By Damien M. Schiff Senior Attorney

Yesterday, the California Supreme Court upheld the constitutionality of California’s “mandatory mediation and conciliation” process for labor disputes between agricultural employers and unions. In Gewaran Farming, Inc. v. Agricultural Labor Relations Board, the state’s high court ruled that compulsory interest arbitration—whereby an arbitrator can impose all of the terms of a union labor agreement—does not, at least on its face, violate the equal protection rights of agricultural employers. The court also ruled that this labor relations regime—unique in the United States with respect to private sector workers*—does not constitute an impermissible delegation of legislative power to an administrative agency.**

We filed an amicus brief on behalf of a broad coalition of agriculture and property rights advocates, in support of Gerawan.*** Among other points, our brief argued that the mandatory mediation and conciliation process violates the “class of one” doctrine under the Equal Protection Clause. Traditionally, that Clause has been used to invalidate laws that improperly single out discrete groups of persons. But according to the class-of-one theory, the Clause goes further, to preclude as well the irrational or arbitrary regulation of individuals as individuals. Such unfair targeting is precisely what the mandatory mediation and conciliation process effects: it subjects individual agricultural employers to the whim of an unelected arbitrator, without any guarantee that the contractual terms imposed on one employer will be consistent with those imposed on another employer.
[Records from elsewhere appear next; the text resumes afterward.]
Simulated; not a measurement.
{"formula": "LiCeCuCl6", "space_group": "P-1", "property": "magnetic ground state among collinear orders", "method": {"name": "r²SCAN", "program": "dft", "known_error": "On compounds of Ce, Yb and the actinides in our tests, it told rightly whether a magnet has a net moment or is an antiferromagnet in 29 of 41, and gave moments to 30 of 43 that have no magnetic order. Its competing phases and elements may have used any of our builds. Put on one zero, their energies agreed within 0.13 meV per atom in nine of ten, but about one magnetic run in fifty ended in another state."}, "notes": ["The moments are spins alone, and a site's is that within a sphere whose radius is about 0.4 of its atom's shortest bond.", "A label such as Cl4 counts that element's sites, in the structure's order.", "The polarisation is averaged over about 0.1 eV.", "r²SCAN leaves the 4f electron of trivalent Ce at the Fermi level, which can make an insulator a metal. A partly filled 4f shell has several states in r²SCAN, and a calculation can end in one that is up to 0.1 eV per atom above the lowest. r²SCAN binds monovalent Cu in halides too weakly against divalent Cu and the metal, by 0.3 to 0.5 eV for each Cu atom in our tests against measurement. So it makes the real CuCl, CuBr and CuI unstable, and halides with less Cu too stable.", "Without a U, r²SCAN can turn an insulating oxide or halide with moments into a metal.", "r²SCAN can give a metal moments that are too large, or that the real one lacks, and can choose the wrong order.", "The moment on Ce is the spin alone, without the orbital moment, which opposes the spin and is usually larger."], "caution": "Some of these results are doubtful; see the notes after them.", "values": {"magnetic_order": "ferrimagnetic", "kind_of_order_is_decided_in_this_method": false, "net_moment_μB_per_formula_unit": 0.0, "site_moments_μB": {"Ce": 0.71, "Cu": -0.45, "Cl4": -0.06, "Cl2": -0.06, "Cl5": -0.06, "Cl6": -0.06}, "spin_polarisation_at_fermi_level_percent": 100, "whole_band_gap_of_the_insulating_spin_eV": 2.55, "list_of_orders": [{"order": "the ground state's order (spins opposed in none of the Cu–Cu pairs at 6.42 Å, none at 7.01 Å and all of the Ce–Cu pairs at 3.70 Å)", "energy_meV_per_magnetic_atom": 0}, {"order": "spins opposed in none of the Cu–Cu pairs at 6.42 Å, half at 7.01 Å and all of the Ce–Cu pairs at 3.70 Å (0.4 μB on Ce and 0.2 μB on Cu)", "energy_meV_per_magnetic_atom": 0.3}, {"order": "spins opposed in none of the Cu–Cu pairs at 6.42 Å, all at 7.01 Å and all of the Ce–Cu pairs at 3.70 Å (0.4 μB on Ce and 0.2 μB on Cu)", "energy_meV_per_magnetic_atom": 0.5}]}, "structure": {"cell": {"a": 6.443, "b": 6.453, "c": 11.887, "alpha": 91.02, "beta": 91.09, "gamma": 117.11}, "sites": [["Li", "1a", 0, 0, 0], ["Li", "1b", 0, 0, 0.5], ["Ce", "2i", 0.3188, 0.6786, 0.2493], ["Cu", "2i", 0.3411, 0.6672, 0.7481], ["Cl", "2i", 0.0122, 0.3173, 0.8872], ["Cl", "2i", 0.0335, 0.6624, 0.6354], ["Cl", "2i", 0.3186, 0.0123, 0.3862], ["Cl", "2i", 0.3353, 0.3621, 0.6307], ["Cl", "2i", 0.3361, 0.9668, 0.863], ["Cl", "2i", 0.3622, 0.3339, 0.1308]], "relaxed_in": "r²SCAN", "starting_structure": "a calculated one from the Alexandria database"}, "ground_state": {"method": "r²SCAN", "program": "dft", "energy_above_hull_meV_per_atom": 77}, "notes_on_the_results": {"notes": ["Another order lies about as low in the rougher runs, and the net moment is small, so the kind of order isn't decided.", "By their coarse meshes of k-points, the list's energies can be several meV off.", "The crystal's structure is within 0.1 Å of space group C2/c.", "The crystal's relaxation began in space group P-31c with 18 atoms in the primitive cell, and didn't keep that symmetry.", "Spins are opposed in all of the Ce–Cu pairs at 3.77 Å and in all at 3.80 Å.", "This is the lowest state found from 14 collinear starts. The list's distances and energies, per Ce or Cu atom, are from rougher runs with fewer k-points, on the structure to which parallel spins first relaxed. Some spins of a parallel start turned over by themselves, so there is no relaxed parallel state to compare with. The list leaves out further states, from +3.5 up.", "The state that parallel spins led to gains 52 meV per Ce or Cu atom by a distortion that changes the crystal's symmetry, to which an opposed order led. Much of that gain may come from another filling of the f orbitals, and not from the atoms' moves.", "The ground state's Fermi level lies less than 0.1 eV above a gap of about 0.9 eV, with 2 electrons between them for every 18 atoms, and about 0.1 eV below a gap of about 0.8 eV, with 2 holes between them for every 18 atoms. It is a half-metal, with its gap in the spin of the negative moments."]}}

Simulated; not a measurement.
{"formula": "Cs2Ce3S6", "space_group": "C2/m", "property": "electric field gradients and quadrupole couplings", "method": {"name": "r²SCAN+rVV10", "program": "dft", "known_error": "In our tests on 74 crystals, none a known magnet or with a U, 83 quadrupole couplings lay typically 10% from the measured ones, but small ones can be far off, and in four salts with nearly degenerate d orbitals Fe's Mössbauer splittings were mostly 1.6 to 3 times too large."}, "notes": ["The gradients are for atoms at rest. Vzz is the tensor's principal value of largest size. A coupling is the size of eQVzz/h, for the isotope's tabulated quadrupole moment Q (Stone, IAEA, INDC(NDS)-0833, 2021). A site's number counts its element's sites in the structure's order.", "Spin–orbit coupling is left out, which can move the gradients at and beside Ce. In our tests it moved some heavy elements' by next to nothing, and Bi's in Bi₂Se₃ by over half.", "The gradients are those of the magnetic state, whose order, uneven filling of the orbitals or slight distortion can give a site a gradient or an asymmetry that the structure's symmetry forbids. Where it makes a site's atoms differ, the largest is given. An NQR line leaves out the hyperfine field of that order, which would split it.", "The remaining notes are on the crystal's structure and ground state.", "r²SCAN leaves the 4f electron of trivalent Ce at the Fermi level, which can make an insulator a metal. A partly filled 4f shell has several states in r²SCAN, and a calculation can end in one that is up to 0.1 eV per atom above the lowest.", "r²SCAN+rVV10 can give a metal moments that are too large, or that the real one lacks, and can choose the wrong order."], "caution": "Some of these results are doubtful; see the notes after them.", "structure": {"cell": {"a": 7.222, "b": 12.505, "c": 8.466, "beta": 106.46}, "sites": [["Cs", "4g", 0, 0.167, 0], ["Ce", "2c", 0, 0, 0.5], ["Ce", "4h", 0, 0.3341, 0.5], ["S", "4i", 0.2714, 0, 0.3199], ["S", "8j", 0.2252, 0.1678, 0.6795]], "relaxed_in": "r²SCAN+rVV10", "starting_structure": "a calculated one from the Alexandria database"}, "values": {"sites": {"Cs": {"Vzz_1e21_V_per_m2": -11.7, "asymmetry": 0.0, "isotope": "133Cs", "quadrupole_coupling_size_MHz": 0.969, "highest_NQR_line_MHz": 0.208}, "Ce1": {"Vzz_1e21_V_per_m2": null}, "Ce2": {"Vzz_1e21_V_per_m2": null}, "S1": {"Vzz_1e21_V_per_m2": 0.53, "asymmetry": 0.4, "Vzz_axis": "at 69° to its shortest bond (to Ce)", "isotope": "33S", "quadrupole_coupling_size_MHz": 0.888, "highest_NQR_line_MHz": 0.456}, "S2": {"Vzz_1e21_V_per_m2": 0.41, "asymmetry": 0.51, "Vzz_axis": "at 71° to its shortest bond (to Ce)", "isotope": "33S", "quadrupole_coupling_size_MHz": 0.688, "highest_NQR_line_MHz": 0.359}}}, "ground_state": {"method": "r²SCAN+rVV10", "program": "dft", "energy_above_hull_meV_per_atom": 10, "magnetic_order": "ferromagnetic", "kind_of_order_is_decided_in_this_method": false}, "notes_on_the_results": {"notes": ["In 10²¹ V/m², Vzz comes out as +7.14 (asymmetry 0.16) at Ce1 and +7.06 (asymmetry 0.07) at Ce2. That isn't given as a value, since the f shell may be partly filled, and this calculation can't be relied on for which of its orbitals are filled.", "By Löwdin's projections, S1's p orbital along the axis of Vzz holds 1.56 electrons, and the two across it 1.57 each on average; S2's p orbital along the axis of Vzz holds 1.56 electrons, and the two across it 1.57 each on average. These counts move charge from anions to cations, so they compare only between sites with like neighbours, and to about 0.03 electron. In our tests an imbalance of under 0.2 electron followed the gradient poorly.", "At Cs, a coarser mesh of k-points may change the gradient by up to a quarter, or by 0.04 × 10²¹ V/m² where it is small.", "The remaining notes are on the crystal's structure and ground state.", "The magnetic order is undecided, since the lowest states are too close to rank with confidence."]}, "run_times": {"this_property": ["r²SCAN+rVV10 single point with electric field gradients, 2 runs (11 atoms, spin-polarised): 2.1 min (240 k-points) and 6.5 min (567 k-points) on 16 vCPUs (Intel Xeon).", "r²SCAN+rVV10 single point (11 atoms, 294 k-points, spin-polarised): 2.8 min on 16 vCPUs (Intel Xeon).", "Together these used 3.0 vCPU-hours."]}}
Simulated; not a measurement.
{"material": "amorphous Si₅₈Mg₄₂ oxynitride with 26% N", "nominal_atomic_percent": {"Mg": 17.51, "N": 15.16, "O": 43.14, "Si": 24.18}, "how_its_cells_were_made": "The learned potential PET-MAD-S 1.6 cooled 6 melts of about 101 atoms (starting temperature 3800 to 4100 K) at 83 to 90 K/ps, with its pressure corrected to DFT's, to 45% of their starting temperature, and then to 300 K in a few ps. VASP, in r²SCAN+rVV10 without spin, then relaxed each glass's atoms and volume at 0 K. Springs kept the hot anions from pairing. So fast a quench leaves more disorder than a real glass has, and the composition may really crystallise or unmix.", "cell": "Number 2 of 6. One cell's values scatter about the glass's.", "atoms_in_the_cell": {"Mg": 17, "N": 14, "O": 42, "Si": 23}, "structure": {"method": "A learned potential's quench, last relaxed in r²SCAN+rVV10 by our DFT code.", "cubic_cell_side_angstrom": 10.316, "positions_angstrom": {"Mg": [[0.41, 5.11, 7.44], [7.9, 0.72, 7.48], [5.27, 0.52, 10.24], [8.75, 0.85, 2.96], [3.29, 4.53, 5.27], [6.71, 5.42, 6.94], [8.45, 7.45, 7.81], [10.09, 9.54, 5.53], [2.83, 10.1, 5.51], [0.98, 7.36, 0.11], [2.16, 8.15, 7.47], [6.76, 7.14, 2.77], [9.71, 1.47, 10.18], [2.59, 0.07, 9.28], [4.83, 8.12, 8.59], [8.5, 4.71, 2.11], [2.13, 5.76, 2.39]], "N": [[9.47, 3.5, 9.89], [3.71, 4.56, 2.39], [7.07, 8.06, 0.93], [4.06, 4.05, 8.81], [5.16, 2.62, 3.55], [8.72, 6.58, 3.32], [5.67, 3.25, 0.89], [5.39, 5.72, 0.28], [7.65, 7.06, 5.91], [2.41, 2.94, 4.3], [8.78, 8.86, 9.2], [9.99, 0.76, 8.15], [3.51, 9.77, 7.49], [1.03, 0.92, 5.7]], "O": [[2.55, 6.02, 4.37], [3.46, 6.84, 8.19], [0.07, 6.3, 5.49], [3.09, 1.83, 1.96], [9.77, 8.14, 1.25], [4.4, 0.1, 4.19], [1.85, 8.37, 5.47], [10.3, 8.4, 7.17], [0.76, 1.14, 2.94], [5.84, 0.59, 1.83], [1.29, 8.89, 9.19], [2.67, 7.21, 1.13], [9.42, 9.28, 3.66], [6.51, 8.61, 4.01], [2.46, 9.64, 2.0], [3.76, 1.57, 9.7], [6.56, 7.04, 8.65], [6.1, 0.34, 8.44], [8.6, 0.19, 1.04], [8.17, 9.7, 6.08], [4.76, 8.53, 2.41], [8.05, 5.66, 0.14], [5.13, 1.41, 6.24], [2.02, 2.21, 7.99], [6.46, 5.25, 2.68], [8.75, 5.41, 7.9], [1.19, 0.87, 0.33], [4.8, 5.19, 6.52], [7.83, 2.26, 6.3], [0.71, 5.71, 9.38], [7.81, 2.58, 2.38], [1.87, 3.5, 10.26], [4.09, 9.16, 10.25], [0.38, 4.97, 1.6], [2.27, 4.91, 6.96], [0.91, 7.42, 3.22], [10.24, 3.21, 6.78], [5.75, 9.02, 6.48], [6.82, 4.06, 8.78], [6.75, 0.64, 4.05], [8.38, 4.63, 5.3], [9.77, 2.62, 4.34]], "Si": [[5.22, 4.81, 1.76], [5.04, 0.05, 7.22], [1.4, 7.02, 4.73], [3.5, 3.01, 3.01], [5.6, 9.78, 3.16], [3.5, 8.57, 1.34], [7.07, 8.63, 5.59], [2.93, 2.85, 9.22], [3.65, 5.31, 7.69], [0.69, 1.74, 7.18], [8.96, 3.14, 5.68], [5.47, 4.17, 9.77], [0.53, 4.42, 0.07], [6.74, 6.73, 10.26], [10.18, 9.38, 8.48], [1.03, 2.0, 4.35], [6.24, 2.27, 2.18], [8.36, 4.56, 9.25], [5.43, 1.39, 4.66], [9.71, 7.89, 2.87], [8.45, 8.96, 0.51], [8.76, 6.2, 4.96], [1.87, 0.81, 1.76]]}}, "density": {"method": "The volume that VASP's r²SCAN+rVV10 gave after the learned potential's quench.", "known_error": "It was 4% from the measured density (root mean square) in 45 oxide glasses and dense films.", "g_per_cm3": 2.91}, "thermal_conductivity": {"method": "Calculated by the harmonic theory of Allen and Feldman, in r²SCAN+rVV10 without spin, by our plane-wave PAW DFT code. That relaxed the cell's atoms again at its volume, to 0.003 eV/Å, and found its force constants by perturbation theory, at 500 eV and Γ. They were interpolated to 4×4×4 wavevectors, with the long-ranged forces of the Born charges. A mode's diffusivity sums its couplings to the others by the heat flux, and we gave that sum's delta function a Gaussian's standard deviation of 1.5 meV, which is four spacings of the lower half of the modes. The modes have Bose–Einstein statistics, and the structure is frozen at every temperature. Anharmonicity, the long free paths of sound waves, any electrons' heat and a film's interfaces are left out.", "known_error": "It usually reads low, and it failed its check on films. For about 55 bulk oxide glasses at room temperature, it gave a median 0.8 of the measured value, and 0.65 to 1.1 for eight in ten. About a quarter of those were measured as diffusivities, which we multiplied by our own heat capacities. For 19 oxide and nitride films the median was 0.8 too, but that range was 0.5 to 1.6, and it predicted the changes between one laboratory's films no better than assuming none. In–Zn and In–Ga–Zn oxides read 0.45 to 0.75, and no oxide of Hf or Zr could be checked. Other temperatures are nearly unchecked, and the cold values can be much lower still, as Si₃N₄'s was at 100 K.", "at_300_k_w_per_m_k": 1.12, "along_x_y_and_z_at_300_k_w_per_m_k": [1.1, 1.14, 1.12], "by_temperature_w_per_m_k": {"100 K": 0.487, "150 K": 0.733, "200 K": 0.906, "250 K": 1.03, "300 K": 1.12, "400 K": 1.24, "500 K": 1.31, "600 K": 1.35}}, "dielectric_response": {"method": "Perturbation theory in r²SCAN+rVV10 by our DFT code, on a shifted 2×2×2 mesh, with the ions' part from the harmonic modes at Γ. One soft mode can dominate that part in a cell.", "known_error": "These weren't themselves checked against measurements. In 356 oxide cells both constants were a median 2% above those of a method in VASP, whose static constant erred by about 25% against measured oxides. That one was 1.6 to 1.8 times too high for five of nine films with much La or Zr, and only 0.4 to 0.6 of the four highest measured constants, those of Nb₂O₅, SrTa₂O₆, LaLuO₃ and a bismuth borate.", "electronic_dielectric_constant": 2.94, "static_dielectric_constant": 7.86, "mean_born_charges_e": {"Mg": 2.08, "N": -2.15, "O": -1.81, "Si": 3.08}}, "run_times": ["r²SCAN+rVV10 relaxation, perturbation theory with a field and Allen–Feldman sums in our DFT code (96 atoms): 328 s on 16 vCPUs (AMD EPYC)."]}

The Labor Board and the Union had argued against this equal protection argument principally on the ground that the “class of one” doctrine does not apply to highly discretionary government decision-making. They drew support from the U.S. Supreme Court’s decision in Enquist v. Oregon Department of Agriculture, which holds that government employment decision-making—such as hiring and firing—is so discretionary that it is not subject to class-of-one analysis. Our brief contended that Enquist was inapposite because it concerned quasi-adjudicatory decision-making, whereas the outcome of the mandatory mediation and conciliation process is quasi-legislative action—essentially, the production of mini-labor codes governing employment relations for each agricultural employer. Yesterday’s decision avoids deciding whether Enquist‘s narrowing of the class-of-one theory’s reach is as substantial as the Labor Board and Union believed, by concluding that Gewaran’s class-of-one claim would fail on its own terms. The trouble for Gewaran, reasoned the court, was that it had challenged the mandatory mediation and conciliation statute on its face. Simply because arbitrary or irrational action could result from a statutory process does not mean that such a loathsome outcome would necessarily obtain, the showing that Gewaran would need to make to prevail on its facial claim.

Our amicus brief also argued that the mandatory mediation and conciliation process violates the California Constitution’s non-delegation doctrine, which permits only the Legislature to make fundamental policy decisions, and which requires that the Legislature give administrative agencies sufficient direction to carry out those policies. Here, the court ruled that the Legislature had made the fundamental policy decision of authorizing compulsory interest arbitration, and merely left the carrying out of that policy to the Labor Board and its mediators. Of course, simply authorizing the process doesn’t really decide the substance of labor relations. How high should wages be? What benefits should employees receive? These and similar questions the Legislature passed off entirely. The court also noted that the Legislature had provided arbitrators with a number of factors to consider when drafting labor agreements. But the Legislature did not require arbitrators to consider any of those factors, we and Gerawan protested. Irrelevant, the court responded, relying largely on its rent control precedent which have upheld broad delegations to administrative bodies.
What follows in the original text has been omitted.